[HN Gopher] ThunderKittens: Simple, fast, and adorable AI kernels
       ___________________________________________________________________
        
       ThunderKittens: Simple, fast, and adorable AI kernels
        
       Author : lnyan
       Score  : 65 points
       Date   : 2024-10-30 14:48 UTC (8 hours ago)
        
 (HTM) web link (hazyresearch.stanford.edu)
 (TXT) w3m dump (hazyresearch.stanford.edu)
        
       | mynameismon wrote:
       | How easy is it to run on older GPUs (think 1080Tis)? The reason I
       | ask this is because torch.compile refuses to support that, and
       | that alone makes things much slower.
        
         | almostgotcaught wrote:
         | > torch.compile
         | 
         | torch.compile is a pt2.0 feature and has nothing to do with
         | handwritten cuda kernels
         | 
         | > How easy is it to run on older GPUs
         | 
         | this is a torch cpp extension
         | 
         | https://github.com/HazyResearch/ThunderKittens/blob/8daffc9c...
         | 
         | so you're going to have the same exact issue (whatever issue
         | you're having)
        
         | danielhanchen wrote:
         | The other issue is Pascal cards don't have tensor cores, so
         | there much slower than those with them. You could try Unsloth
         | for 2x faster llama fine-tuning - someone made P40s and P100s
         | work. Although I would suggest upgrading to at least RTX 20x
         | series.
        
       | danielhanchen wrote:
       | This is super cool!
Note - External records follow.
"ωB97M-V": -0.05}], "agreement": {"margin": 0.03, "all methods but RPBE": {"on_each_member's_sign": {"agree": 1, "disagree": 0, "too_close_to_tell": 1}, "on_each_pair's_order": {"agree": 1, "disagree": 0}}, "all methods": {"on_each_member's_sign": {"agree": 1, "disagree": 0, "too_close_to_tell": 1}, "on_each_pair's_order": {"agree": 1, "disagree": 0}}, "HSE06-D3(BJ) against r²SCAN+rVV10": {"on_each_member's_sign": {"agree": 1, "disagree": 0, "too_close_to_tell": 1}, "on_each_pair's_order": {"agree": 1, "disagree": 0}, "mean_difference": 0.065, "mean_absolute_difference_as_percent_of_the_mean_size": 36.1, "mean_absolute_difference_in_changes_between_members_as_percent_of_their_mean_size": 10.0}, "rev-vdW-DF2 against r²SCAN+rVV10": {"on_each_member's_sign": {"agree": 1, "disagree": 0, "too_close_to_tell": 1}, "on_each_pair's_order": {"agree": 1, "disagree": 0}, "mean_difference": 0.085, "mean_absolute_difference_as_percent_of_the_mean_size": 47.2, "mean_absolute_difference_in_changes_between_members_as_percent_of_their_mean_size": 23.3}, "ωB97M-V against r²SCAN+rVV10": {"on_each_member's_sign": {"agree": 1, "disagree": 0, "too_close_to_tell": 1}, "on_each_pair's_order": {"agree": 1, "disagree": 0}, "mean_difference": -0.04, "mean_absolute_difference_as_percent_of_the_mean_size": 22.2, "mean_absolute_difference_in_changes_between_members_as_percent_of_their_mean_size": 13.3}, "RPBE against r²SCAN+rVV10": {"on_each_member's_sign": {"agree": 1, "disagree": 0, "too_close_to_tell": 1}, "on_each_pair's_order": {"agree": 1, "disagree": 0}, "mean_difference": -0.175, "mean_absolute_difference_as_percent_of_the_mean_size": 97.2, "mean_absolute_difference_in_changes_between_members_as_percent_of_their_mean_size": 76.7}}}]}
r²SCAN it would probably ionise first.", "r²SCAN": 1.07, "HSE06": 1.17, "DD-PBE0": 1.22, "HISS": 1.39, "HSE06, relaxed": 1.17}, {"member": "cell 6, site 116", "note": "Its own metals are Zn2.", "r²SCAN": 0.73, "HSE06": 0.76, "DD-PBE0": 0.76, "HISS": 0.81, "HSE06, relaxed": 0.76}, {"member": "cell 6, site 120", "note": "Its own metals are InZn.", "HSE06": 0.81, "DD-PBE0": 0.81, "HISS": 0.78, "HSE06, relaxed": 0.8}, {"member": "cell 6, site 122", "note": "Its own metals are Zn2.", "r²SCAN": 0.65, "HSE06": 0.77, "DD-PBE0": 0.78, "HISS": 0.85, "HSE06, relaxed": 0.76}, {"member": "cell 6, site 156", "note": "Its own metals are InGa.", "r²SCAN": 0.54, "HSE06": 0.58, "DD-PBE0": 0.61, "HISS": 0.73, "HSE06, relaxed": 0.58}, {"member": "cell 7, site 108", "note": "Its own metals are Zn2. Its defect led to a lower form of the cell.", "r²SCAN": 0.9, "HSE06": 0.81, "DD-PBE0": 0.79, "HISS": 0.7, "HSE06, relaxed": 0.8}, {"member": "cell 7, site 125", "note": "Its own metals are GaZn.", "r²SCAN": 0.35, "HSE06": 0.43, "DD-PBE0": 0.44, "HISS": 0.53, "HSE06, relaxed": 0.43}, {"member": "cell 7, site 139", "note": "Its own metals are InZn.", "r²SCAN": 1.34, "HSE06": 1.43, "DD-PBE0": 1.45, "HISS": 1.56, "HSE06, relaxed": 1.42}, {"member": "cell 7, site 89", "note": "Its own metals are Zn2. In r²SCAN it would probably ionise first.", "r²SCAN": 1.14, "HSE06": 1.13, "DD-PBE0": 1.14, "HISS": 1.22, "HSE06, relaxed": 1.13}, {"member": "cell 8, site 121", "note": "Its own metals are GaZn.", "r²SCAN": 0.56, "HSE06": 0.61, "DD-PBE0": 0.63, "HISS": 0.7, "HSE06, relaxed": 0.61}, {"member": "cell 8, site 130", "note": "Its own metals are GaZn.", "r²SCAN": 0.74, "HSE06": 0.72, "DD-PBE0": 0.72, "HISS": 0.73, "HSE06, relaxed": 0.72}, {"member": "cell 8, site 133", "note": "Its own metals are Zn2.", "r²SCAN": 0.4, "HSE06": 0.42, "DD-PBE0": 0.4, "HISS": 0.32, "HSE06, relaxed": 0.42}], "agreement": {"margin": 0.05, "all methods": {"on_each_member's_sign": {"agree": 31, "disagree": 0}, "on_each_pair's_order": {"agree": 310, "disagree": 49, "too_close_to_tell": 106}}, "DD-PBE0 against HSE06": {"on_each_member's_sign": {"agree": 31, "disagree": 0}, "on_each_pair's_order": {"agree": 386, "disagree": 0, "too_close_to_tell": 79}, "mean_difference": 0.0103, "mean_absolute_difference_as_percent_of_the_mean_size": 2.6, "mean_absolute_difference_in_changes_between_members_as_percent_of_their_mean_size": 8.1}, "HISS against HSE06": {"on_each_member's_sign": {"agree": 31, "disagree": 0}, "on_each_pair's_order": {"agree": 348, "disagree": 16, "too_close_to_tell": 101}, "mean_difference": 0.0687, "mean_absolute_difference_as_percent_of_the_mean_size": 14.2, "mean_absolute_difference_in_changes_between_members_as_percent_of_their_mean_size": 41.4}, "HSE06, relaxed against HSE06": {"on_each_member's_sign": {"agree": 31, "disagree": 0}, "on_each_pair's_order": {"agree": 395, "disagree": 0, "too_close_to_tell": 70}, "mean_difference": 0.000323, "mean_absolute_difference_as_percent_of_the_mean_size": 0.5, "mean_absolute_difference_in_changes_between_members_as_percent_of_their_mean_size": 2.1}, "r²SCAN against HSE06": {"on_each_member's_sign": {"agree": 30, "disagree": 0}, "on_each_pair's_order": {"agree": 335, "disagree": 10, "too_close_to_tell": 90}, "mean_difference": -0.0363, "mean_absolute_difference_as_percent_of_the_mean_size": 8.0, "mean_absolute_difference_in_changes_between_members_as_percent_of_their_mean_size": 23.7}}}, {"quantity": "the barrier of the lowest hop found at charge −1 (from H on metal to a hydroxyl), in eV", "methods_and_checks": ["Plane-wave PAW DFT, in periodic amorphous cells of about 72 metal atoms that a learned potential quenched and r²SCAN relaxed. r²SCAN found the structures, and the hybrids are single points there. DD-PBE0 has 1/ε∞ of exact exchange, and HISS is a double range-separated hybrid. \"HSE06, relaxed\" is no single point, but has each structure converged again in HSE06. At each charge DFT relaxed starting structures about the site, and for a full shell that stayed there a learned potential proposed more. The lowest form at the site was taken, which needn't be the lowest in the cell. Where hops were searched, it then settled, step by step, into any lower minimum that it reaches, with its electrons kept, over less than 0.2 eV or before any hop, and values are for the settled form unless they say otherwise. H was searched throughout one sphere, of radius 3.5 Å about an O, so its forms lie at different places. At +1 it's a hydroxyl. At −1 it was searched as H⁻ on metal, and separately as a hydroxyl beside two electrons that metals trap, and a level takes the lower of those in each method unless it says otherwise. That second search mostly began by drawing two metals together as the O between them made way. It had no learned potential, hops or settling, so how fast its form arises is unknown, and charge 0 wasn't started from it. A hop moves an O or H by over 1.5 Å to another site, or changes what an H is bonded to. It keeps any trapped electrons all the way, and in r²SCAN has a barrier back of at least 0.15 eV. Its barrier is r²SCAN's highest saddle over the start, with no zero-point energy or correction for images. Where it has several, another may be higher in a hybrid or with its zero-point energy, and so slower. Its end may fall further. A single hop may be undone, so these aren't the activation energies of diffusion. A hop is a site's lowest of its sort in r²SCAN, even where the defect would sooner ionise. A site has no value where none of that sort was converged, so those that have one needn't be typical. Nor has it one in a method in which the hop is shallow, with a filled level at its start or saddle over the conduction edge or within 0.3 eV of it. Against the RPA at the same structures, 36 barriers of defects with H were on average 12% lower in r²SCAN, and 7 to 8% in HSE06 and DD-PBE0, while HISS's scattered by 12%. For 24 of bare vacancies, the root mean square difference was 5% in HSE06 and DD-PBE0, 10% in r²SCAN and 14% in HISS. Converged again in cells eight times as large, in r²SCAN at the lower cutoff, 61 barriers moved by 0.10 eV (root mean square; 12% of their mean), and most where the defect rearranges the film widely. Nine more had saddles whose filled level lay over r²SCAN's conduction edge or within 0.3 eV of it, and at least four of those ionised. Even with their electrons kept at the defect, the nine fell by 25% on average (17% in HSE06 at those structures), and two by over 75%. We found no measurement of single hops in a film, or of H⁻'s, so only H⁺'s long-range diffusion was tested. For H⁺ in crystalline In₂O₃, HSE06's diffusivity at 450 °C was 6 times the measured one, within our bar of 30 times, but its activation energy was 44% (0.21 eV) too high, which misses our bar of 25%. In amorphous InGaZnO₄, HSE06's diffusivity (a geometric mean of eight cells) was off from four measured ones by a factor of 14 (from the logarithms' root mean square), within the bar of 30, being about 60 times too low at 100 °C and 9 times too high at 400. Its activation energy was 61% (0.49 eV) over the slope through those four, which misses the bar of 25%, and the other methods' were 52 to 73% over. The four are from one study, by way of a later paper's figure, of films rich in H whose ratio we took to be 1:1:1, and don't lie on one line: deuterium's slope up to 200 °C is 0.89 eV, and H's from 300 °C is 1.29. In crystalline ZnO, where we set no bar as measured slopes disagree, HSE06's diffusivity at 300 °C was about 85 times two measured ones, which traps may lower. Models of films' anneals and transistors' drift that were built on like calculations have missed their tests against measurements."], "members": [{"member": "cell 2, site 115", "note": "Its own metals are Zn2.", "HSE06": 1.36, "DD-PBE0": 1.42, "HISS": 1.59, "HSE06, relaxed": 1.36}, {"member": "cell 3, site 120", "note": "Its own metals are InZn.", "HSE06": 1.09, "DD-PBE0": 1.12, "HISS": 1.2, "HSE06, relaxed": 1.09}, {"member": "cell 3, site 87", "note": "Its own metals are InZn.", "HSE06": 0.58, "DD-PBE0": 0.6, "HISS": 0.66, "HSE06, relaxed": 0.58}, {"member": "cell 4, site 107", "note": "Its own metals are In2Zn.", "HSE06": 1.09, "DD-PBE0": 1.14, "HISS": 1.36, "HSE06, relaxed": 1.09}, {"member": "cell 4, site 136", "note": "Its own metals are InZn.", "HSE06": 1.45, "DD-PBE0": 1.51, "HISS": 1.75, "HSE06, relaxed": 1.44}, {"member": "cell 4, site 83", "note": "Its own metals are Zn2. In r²SCAN it would probably ionise first.", "HSE06": 1.64, "DD-PBE0": 1.67, "HISS": 1.76, "HSE06, relaxed": 1.63}, {"member": "cell 4, site 85", "note": "Its own metals are InZn2.", "HSE06": 1.53, "DD-PBE0": 1.6, "HISS": 1.84, "HSE06, relaxed": 1.51}, {"member": "cell 5, site 118", "note": "Its own metals are InZn.", "HSE06": 1.7, "DD-PBE0": 1.75, "HISS": 1.94, "HSE06, relaxed": 1.7}, {"member": "cell 5, site 81", "note": "Its own metals are InGaZn. In r²SCAN it would probably ionise first.", "HSE06": 1.32, "DD-PBE0": 1.36, "HISS": 1.46, "HSE06, relaxed": 1.32}, {"member": "cell 6, site 116", "note": "Its own metals are Zn2.", "DD-PBE0": 2.07}, {"member": "cell 7, site 125", "note": "Its own metals are GaZn.", "r²SCAN": 1.16, "HSE06": 1.22, "DD-PBE0": 1.27, "HISS": 1.46, "HSE06, relaxed": 1.22}, {"member": "cell 7, site 139", "note": "Its own metals are InZn.", "r²SCAN": 0.98, "HSE06": 1.03, "DD-PBE0": 1.08, "HISS": 1.26, "HSE06, relaxed": 1.03}], "agreement": {"margin": 0.05, "all methods": {"on_each_member's_sign": {"agree": 11, "disagree": 0}, "on_each_pair's_order": {"agree": 49, "disagree": 2, "too_close_to_tell": 4}}, "HSE06 against DD-PBE0": {"on_each_member's_sign": {"agree": 11, "disagree": 0}, "on_each_pair's_order": {"agree": 52, "disagree": 0, "too_close_to_tell": 3}, "mean_difference": -0.0464, "mean_absolute_difference_as_percent_of_the_mean_size": 3.5, "mean_absolute_difference_in_changes_between_members_as_percent_of_their_mean_size": 4.6}, "HISS against DD-PBE0": {"on_each_member's_sign": {"agree": 11, "disagree": 0}, "on_each_pair's_order": {"agree": 50, "disagree": 1, "too_close_to_tell": 4}, "mean_difference": 0.16, "mean_absolute_difference_as_percent_of_the_mean_size": 12.1, "mean_absolute_difference_in_changes_between_members_as_percent_of_their_mean_size": 20.4}, "HSE06, relaxed against DD-PBE0": {"on_each_member's_sign": {"agree": 11, "disagree": 0}, "on_each_pair's_order": {"agree": 52, "disagree": 0, "too_close_to_tell": 3}, "mean_difference": -0.05, "mean_absolute_difference_as_percent_of_the_mean_size": 3.8, "mean_absolute_difference_in_changes_between_members_as_percent_of_their_mean_size": 5.7}, "r²SCAN against DD-PBE0": {"on_each_member's_sign": {"agree": 2, "disagree": 0}, "on_each_pair's_order": {"agree": 1, "disagree": 0}, "mean_difference": -0.105, "mean_absolute_difference_as_percent_of_the_mean_size": 8.9, "mean_absolute_difference_in_changes_between_members_as_percent_of_their_mean_size": 5.3}}}]}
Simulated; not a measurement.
{"formula": "C12H10CdN2O4", "space_group": "I4_122", "property": "band gap under pressure", "method": {"name": "r²SCAN+rVV10, from cells of slightly less and more volume with the shape and atoms relaxed, at 0 K", "program": "dft", "known_error": "In our tests of r²SCAN on nine mostly stiff crystals without moments, the gap's dE/d ln V was on average 1.0 eV from the measured one and its dE/dP 7 meV per GPa, though a soft crystal's error per GPa can be many times that."}, "notes": ["The remaining notes are on the crystal's structure and ground state.", "The gap in r²SCAN+rVV10 is typically 20 to 30% too narrow, by our tests."], "caution": "Some of these results are doubtful; see the notes after them.", "values": {"gap_slope_with_pressure_meV_per_GPa": 47.4, "gap_slope_with_log_volume_eV": -0.77, "least_direct_gap_slope_with_log_volume_eV": -0.67, "hydrostatic_bulk_modulus_GPa": 16.3}, "structure": {"cell": {"a": 8.242, "c": 17.449}, "sites": [["N", "8d", 0.199, 0.199, 0], ["H", "8f", 0.0429, 0.25, 0.125], ["H", "16g", 0.0438, 0.133, 0.2964], ["H", "16g", 0.0927, 0.7521, 0.7049], ["Cd", "4a", 0, 0, 0], ["C", "8d", 0.437, 0.437, 0], ["C", "8f", 0.9086, 0.25, 0.125], ["C", "16g", 0.0277, 0.2203, 0.5246], ["C", "16g", 0.1511, 0.166, 0.725], ["O", "16g", 0.1415, 0.6612, 0.3367]], "relaxed_in": "r²SCAN+rVV10", "starting_structure": "a measured one from the Crystallography Open Database"}, "ground_state": {"method": "r²SCAN+rVV10", "program": "dft", "energy_above_hull_meV_per_atom": 193, "band_gap_eV": 2.83, "magnetic_order": "none"}, "notes_on_the_results": {"notes": ["With 2% less and more volume (steps of 0.02 in ln V), and the shape and atoms relaxed, the pressure changes by +0.33 and −0.32 GPa, which is a bulk modulus of 16.3 GPa. Each 1% of volume changes a by 0.01% and c by 0.97%.", "The r²SCAN+rVV10 gap changes by +16 meV when squeezed and by −15 meV when stretched, so dE/d ln V is −0.77 eV and dE/dP is 47.4 meV per GPa.", "The least direct gap changes by +12 meV when squeezed and by −14 meV when stretched, so its dE/d ln V is −0.67 eV and its dE/dP is 40.9 meV per GPa.", "Its elastic constants didn't settle whether the structure is mechanically stable, and these results are for it with its symmetry kept.", "A slope of under 1 eV in the volume is within the method's error, so even its sign is unsure."]}, "run_times": {"this_property": ["r²SCAN+rVV10 relaxation in a fixed cell, 7 runs (58 atoms, 75 k-points): from 32 s (2 steps) to 59 s (8 steps) on 16 vCPUs (AMD EPYC), summing to 5.4 min.", "r²SCAN+rVV10 single point with band energies, 3 runs (58 atoms, 16 k-points, bands at 16 k-points): 11 to 13 s each on 16 vCPUs (AMD EPYC), summing to 35 s.", "Together these used 96 vCPU-minutes."]}}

Especially matrix mult getting similar or
       | better perf than cuBLAS! If anyone is interested on other kernels
       | like swiglu, geglu, RMS layernorm, I coded some at
       | https://github.com/unslothai/unsloth/tree/main/unsloth/kerne...
        
       | pama wrote:
       | I dont want to use the Platform Formerly Known as Twitter, but
       | does anyone have a way to get the link to their livestream
       | tomorrow?
        
         | convexstrictly wrote:
         | Simran Arora: "Join us for a _livestream this Thursday,
         | Halloween /Diwali_, and join our channel on the _GPU Mode
         | Discord server_ to hang out with us /get involved:"
         | 
         | https://discord.com/login?redirect_to=%2Fchannels%2F11894982...
        
       | convexstrictly wrote:
       | CUDA + ThunderKittens 4.5 hour tutorial
       | 
       | https://www.youtube.com/watch?v=xcpEl0cGCC4
        
       | Archit3ch wrote:
       | I hate to be that guy, but Metal support?
        
       ___________________________________________________________________
       (page generated 2024-10-30 23:01 UTC)